On a lighter note, your blog is very informative – keep up the good work!
May 6, 2018 @ 16:34
Wow, What a crazy story! So sorry to hear about your experience and thank you for sharing it. Happy to hear you are (relatively) ok now, I can’t imagine recovering from such an attack. I think it should be made more clear in advance what kind of risk is involved. I had no clue attacks happens that often and I think a lot of people would reconsider doing this if they knew. Do you mind if I share your story on my social media channels? Your story might help others make a more informed decision. Anyway, thanks very much for reading and for the compliment! I wish you all the best for your future travels, may there be only good experiences!
May 9, 2018 @ 09:14
Hi Romy – no problem to share, although we don’t want to provide any more detail regarding specific locations, dates, camps, etc.
Since the accident we are obviously now “experts” in hippo attacks in Southern Africa and they are a lot more common than publicised, although you generally only hear about them when tourists are involved. We even discovered that one of our friends had witnessed a hippo attack on a canoe on the Zambesi a couple of decades ago that resulted in a fatality (unfortunately hippo attacks are usually fatal). As you mention, the guides don’t carry any protection, so there was nothing our guide could do once the hippo was upon us other than stick the pole in its mouth.
“Our” hippo was unusual (?) in that he charged at us from out of the water over quite a long distance, and followed the mokoro on to the bank where our guide had rapidly steered us to try and get out of the way. Normally they only attack if you surprise them (such as sailing over them in a mokoro which you may have done) or if they are out of the water feeding and you get between them and the water. They also usually back down once they have made their presence felt. There had been some bush fires in the area the night before our accident, so perhaps this had spooked our hippo. Or, he may have recently been kicked out of his pod and was highly stressed – who knows. Certainly it took our guide by surprise, and our camp had never reported a similar incident on that specific stretch of water (hence the reason they used it for mokoro trips). However, in an area where animals are free to roam (as they should be), anything can be possible as we unfortunately proved that day.
I guess our message to others would be just to think about the risks a little more as you are very vulnerable in the mokoro. Having said that I imagine we ourselves would have made the same decision as you never think it will happen to you, do you? At the very least it would be worth asking the camp for specific info on the number of hippo attacks known to have occurred in the area (both in local villages as well as camps), so you can make an informed decision when deciding to take the mokoro trip.
Despite all the above, we loved the Okavango Delta and all the amazing animal sightings we had before the accident. We would definitely visit again, but would stick to the relative safety of the safari jeep! The people of Botswana were also amazing, especially in our time of need, and we can never thank them enough for all their help and care.
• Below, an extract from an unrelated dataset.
reaction's top", "energy_eV": 2.42, "lengths_Å": {"H91–C131": 1.44, "Ru127–O90": 2.32, "O90–H91": 1.32, "Ru127–C131": 2.26}, "height_of_its_Ru_above_the_undisturbed_layer's_highest_heavy_atom_Å": -0.4, "bonded_neighbours_Å": {"O90": "Si72 1.60, Ru127 2.32", "H91": "Ru127 1.94", "Ru127": "C142 1.83, C144 1.91, C146 1.98, C130 2.15, C131 2.26, H91 1.94, O90 2.32", "C131": "H139 1.10, C130 1.47, C132 1.47, Ru127 2.26"}, "bader_charges_e": {"O90": -1.46, "H91": 0.4, "Ru127": 0.95, "C131": -0.28}, "gap_eV": {"r²SCAN+rVV10": 2.54, "HSE06-D3(BJ)": 3.47}, "dipole_e_Å": -0.09}, {"state": "the products on the surface", "energy_eV": 1.27, "lengths_Å": {"H91–C131": 1.17, "Ru127–O90": 2.16, "O90–H91": 2.93, "Ru127–C131": 2.41}, "height_of_its_Ru_above_the_undisturbed_layer's_highest_heavy_atom_Å": -0.7, "bonded_neighbours_Å": {"O90": "Si72 1.59, Ru127 2.16", "H91": "C131 1.17, Ru127 1.91", "Ru127": "C142 1.86, C144 1.88, C146 1.99, C130 2.11, C131 2.41, H91 1.91, O90 2.16", "C131": "H139 1.09, H91 1.17, C130 1.49, C132 1.49, Ru127 2.41"}, "bader_charges_e": {"O90": -1.49, "H91": -0.06, "Ru127": 1.06, "C131": -0.03}, "gap_eV": {"r²SCAN+rVV10": 3.11, "HSE06-D3(BJ)": 4.08}, "dipole_e_Å": 0.17}]}, {"sort": "an attack at a lone pair of the inhibitor's O", "equation": "[C₂H₃O₂]* + Ru(chd)(CO)₃ → [C₂H₃O₂]Ru(chd)(CO)₂* + CO", "outcome": "The reaction's top is no saddle, but a structure with a sum of its reacting bonds' lengths held where DFT's own scan along that was highest. On the way in between the inhibitors, the potential found no hump that lay above both its own top of the reaction and a level 1.1 eV under the gas.", "values": [{"quantity": "energy of the constrained top, from the layer and the gas apart", "eV": {"r²SCAN+rVV10": 1.01, "HSE06-D3(BJ)": 1.08, "optB88-vdW": 0.76, "rev-vdW-DF2": 1.13, "ωB97M-V": 0.91}, "agreement": "The slab's 5 methods with dispersion agree on the sign, and span 0.37 eV, or 37% of r²SCAN+rVV10's value."}, {"quantity": "barrier, from the bound precursor to the constrained top", "eV": {"r²SCAN+rVV10": 1.75, "HSE06-D3(BJ)": 1.83, "optB88-vdW": 1.7, "rev-vdW-DF2": 1.76, "ωB97M-V": 1.71}, "agreement": "The slab's 5 methods with dispersion span 0.13 eV, or 7% of r²SCAN+rVV10's value."}, {"quantity": "reaction energy with all the products on the surface, from the layer and the gas apart", "eV": {"r²SCAN+rVV10": 0.58, "HSE06-D3(BJ)": 0.54, "optB88-vdW": 0.32, "rev-vdW-DF2": 0.66, "ωB97M-V": 0.32}, "agreement": "The slab's 5 methods with dispersion agree on the sign, and span 0.34 eV, or 59% of r²SCAN+rVV10's value."}, {"quantity": "reaction energy with its last product in the gas, from the layer and the gas apart", "eV": {"r²SCAN+rVV10": 0.91, "HSE06-D3(BJ)": 0.86, "optB88-vdW": 0.65, "rev-vdW-DF2": 0.95, "ωB97M-V": 0.62}, "agreement": "The slab's 5 methods with dispersion agree on the sign, and span 0.33 eV, or 36% of r²SCAN+rVV10's value."}], "states": [{"state": "the reaction's top", "energy_eV": 1.01, "lengths_Å": {"Ru127–O95": 2.38, "Ru127–C142": 2.76}, "height_of_its_Ru_above_the_undisturbed_layer's_highest_heavy_atom_Å": 0.3, "bonded_neighbours_Å": {"O95": "C93 1.21, Ru127 2.38", "Ru127": "C144 1.85, C146 1.88, C130 2.12, C131 2.22, C132 2.26, C133 2.26, O95 2.38", "C142": "O143 1.14"}, "bader_charges_e": {"O95": -1.23, "Ru127": 0.88, "C142": 1.11}, "gap_eV": {"r²SCAN+rVV10": 2.57, "HSE06-D3(BJ)": 3.42}, "dipole_e_Å": -0.53}, {"state": "the products on the surface", "energy_eV": 0.58, "lengths_Å": {"Ru127–O95": 2.23, "Ru127–C142": 6.43}, "height_of_its_Ru_above_the_undisturbed_layer's_highest_heavy_atom_Å": 0.4, "bonded_neighbours_Å": {"O95": "C93 1.22, Ru127 2.23", "Ru127": "C144 1.87, C146 1.88, C130 2.13, C131 2.18, C132 2.21, C133 2.23, O95 2.23", "C142": "O143 1.13"}, "bader_charges_e": {"O95": -1.21, "Ru127": 0.88, "C142": 1.22}, "gap_eV": {"r²SCAN+rVV10": 3.04, "HSE06-D3(BJ)": 3.83}, "dipole_e_Å": -0.55}, {"state": "the surface without what leaves", "energy_eV": 0.91, "lengths_Å": {"Ru127–O95": 2.26}, "height_of_its_Ru_above_the_undisturbed_layer's_highest_heavy_atom_Å": 0.1, "bonded_neighbours_Å": {"O95": "C93 1.21, Ru127 2.26", "Ru127": "C144 1.87, C146 1.88, C130 2.11, C131 2.18, C132 2.20, C133 2.23, O95 2.26"}, "bader_charges_e": {"O95": -1.24, "Ru127": 0.88}, "gap_eV": {"r²SCAN+rVV10": 2.88, "HSE06-D3(BJ)": 3.8}, "dipole_e_Å": -0.62}]}], "rates": {"celsius": [150, 250, 350], "gas_pressure_Pa": 10, "log10_collisions_with_a_site_per_second": [4.2, 4.2, 4.1], "the_whole_molecule": {"vibrations": "estimated", "entropy_of_adsorption_J_per_mol_K_at_250_C_and_1_bar": -194, "desorption": {"log10_prefactor_per_second_at_250_C": 18.1, "arrhenius_activation_energy_eV_at_250_C": {"r²SCAN+rVV10": 0.62, "optB88-vdW": 0.83, "HSE06-D3(BJ)": 0.63, "ωB97M-V": 0.69}, "log10_rate_constant_per_second": {"r²SCAN+rVV10": [10.6, 12.1, 13.0], "rev-vdW-DF2": [11.9, "at once", "at once"], "optB88-vdW": [8.2, 10.1, 11.4], "HSE06-D3(BJ)": [10.5, 11.9, 12.9], "ωB97M-V": [9.8, 11.4, 12.5], "spread": [3.7, null, null]}}, "log10_share_of_sites_taken_if_it_did_not_react":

Out of interest, would you get back into a mokoro following your own close encounter?
June 4, 2018 @ 15:45
Thank you for your elaborate answer. I don’t think it’s necessary to name any camps or locations. As you said, it would be great if people are more aware of the risk they are taking when getting into a mokoro. Sounds like you were extremely unlucky as that is not their usual behavior. But in the end it is their area and we can never really know how they will react to us being there.
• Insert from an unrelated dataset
0.8658], ["N", 0.3721, 0.406, 0.8535], ["O", 0.1841, 0.9885, 0.7612], ["N", 0.9215, 0.8032, 0.823], ["Ta", 0.518, 0.3632, 0.8627], ["Ta", 0.5207, 0.8366, 0.9333], ["Ta", 0.8071, 0.6891, 0.7134], ["N", 0.6206, 0.5383, 0.7334], ["N", 0.6767, 0.0744, 0.6928], ["O", 0.8549, 0.883, 0.7115], ["O", 0.4985, 0.9034, 0.834]]}, "definitions": "The barrier for holes is the channel's valence edge less the insulator's, and that for electrons is the insulator's conduction edge less the channel's. By our own rule, the glass's valence edge passes over one filled level for every 20 anions, which in oxides usually puts it 0.2 to 0.7 eV under the highest, and with nitrogen can put it further. Its conduction edge passes over up to as many empty levels that are spread over fewer than ten atoms.", "run_times": ["r²SCAN and HSE06 on the channel's crystal (8 atoms): 8 s on 16 vCPUs (Intel Xeon).", "melt, quench and vibrations of the glass with PET-MAD, 6 runs (93 atoms): 673 to 1,514 s each on 4 vCPUs (AMD EPYC, Intel Xeon).", "r²SCAN relaxation of the glass in the DFT code, 6 runs (93 atoms): 233 to 948 s each on 16 vCPUs (Intel Xeon).", "levels of the glass in the DFT code, once with HSE06 and twice with dielectric-dependent PBE0, 6 runs (93 atoms): 423 to 927 s each on 16 vCPUs (Intel Xeon).", "melt and quench of the insulator on the channel with PET-MAD, 10 runs (271 atoms): 993 to 2,870 s each on 16 vCPUs (AMD EPYC).", "r²SCAN relaxation of the stack in the DFT code, 10 runs (367 atoms): 257 to 875 s each on 16 vCPUs (Intel Xeon)."]}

I shared the story in my insta stories and asked my followers if they would do the trip. Almost 70% would not get into a mokoro after hearing the story while on the trip I don’t think anyone even questioned going. I think I myself would consider going back into a mokoro, but maybe under different circumstances. Honestly, I’m not completely sure. If I ever end up back in Botswana I may look further into fatalities and aks the camp for more info. The people and nature are unmatched so I can definitely see myself going back.